Industrial Decor for the Industrious Soul
In an interior ‘world’ full of shabby-chic trends, an industrial based style core can stand out using the simple concept of ‘less is more’. Seated in an era known for progress and breaking boundaries in science and engineering, it’s no wonder that less frill is the ‘go-to’ theme for this interior style. Who has time for crocheted lamp shades and hand-sewn toilet seat covers when you’re trying to improve upon society’s mechanical shortcomings?
As striking and bold as this design can be, it can easily swallow a small space in a gloomy mood not intended by the designer. This can be prevented by providing a light, neutral base for background such as whitewashed walls. This can be done on top of a wooden ‘planked’ wall, a brick wall, or even stucco. If a lighter color is not to be desired, keep the background neutral. Earthy colors always pair better with this type of design. Think grays, light browns, beige. To be sure, the important elements in this type of décor are the accents.

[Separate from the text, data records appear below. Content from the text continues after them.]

Calculated properties

Hartree-Fock predicts that LaIrPoO6 (space group P312, No. 149) has a volume of 14.6 Å³/atom.
PBEsol gives SrMo2O4 (space group I4_1/amd, No. 141) a volume of 12.3 Å³/atom.
SevenNet-0+D3(BJ) (machine-learned potential) predicts that 3R-MoS2 (+1.5% [11-20] uniaxial strain) has a volume of 17.2 Å³/atom. When unstrained MoS2 (R3m) is measured, the volume is 17.68 Å³/atom (diffraction).
SevenNet-0 (machine-learned potential) gives Sc3MoRu4 (space group P4/mmm, No. 123) a volume of 16.1 Å³/atom.
LDA predicts that GaAlBAs3 (space group Imm2, No. 44) has a volume of 19.0 Å³/atom.
r²SCAN predicts that RhSn2 (space group I4/mcm, No. 140) has a volume of 19.7 Å³/atom. In experiments on it, the volume is 19.37 Å³/atom (diffraction).
PBEsol predicts that ordered Sn0.25Si0.25Ge0.5 (space group R3m, No. 160) has a volume of 24.7 Å³/atom.
r²SCAN gives Zn2Co2N (space group P4/mmm, No. 123) a volume of 11.0 Å³/atom.
HSE06 predicts that ordered Mg0.25Hg0.75Te (space group P3m1, No. 156) has a volume of 35.0 Å³/atom.
SOGGA predicts that Zn3Al (space group Imm2) (remark: doubtful: it relaxed to a cell whose proportions differ from the given one's by over 8%) has a volume of 14.7 Å³/atom.
MACE-MPA-0 (machine-learned potential) gives Sr2Ga2Al (space group Immm, No. 71) (remark: doubtful: it relaxed to a cell whose proportions differ from the given one's by over 8%) a volume of 27.9 Å³/atom.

To accent with industrial type features, re-purposing is the name of the game. Galvanized pipe can be used along with additional wooden planks to create shelving systems, either high or low to the ground. Creative lighting fixtures can be made from items that never would have been used for that purpose, such as early twentieth century birdcages or colanders. An underlying presence of mixed metals is traditionally incorporated into this type of décor and they can vary from corrugated tin to iron fixtures. Aluminum, steel, pewter… all of these finishes offer unique qualities in their design to be used in anything such as wall fixtures, accent pieces, and fans or clocks.
Another important quality in which this style is known for is its attention to functionality and the ever present fascination of ‘how does it work’? This certainly must have been a burning question in many an innovator/ inventor’s mind as they pieced together or pulled apart the object(s) of their obsession. A good example of this would be the intricate gears you can see in many industrial design themes.
Do all these hard edge materials mean the space can’t be comfortable or inviting? Certainly not! I would suggest, however, any soft materials such as rugs, pillows, or throws be kept neutral as well. If color is incorporated, I would definitely research color palettes from the early twentieth century. This can keep the space authentic and continuous.
When it comes to creative interior design, hopefully, these helpful tips will bring out the innovator in you!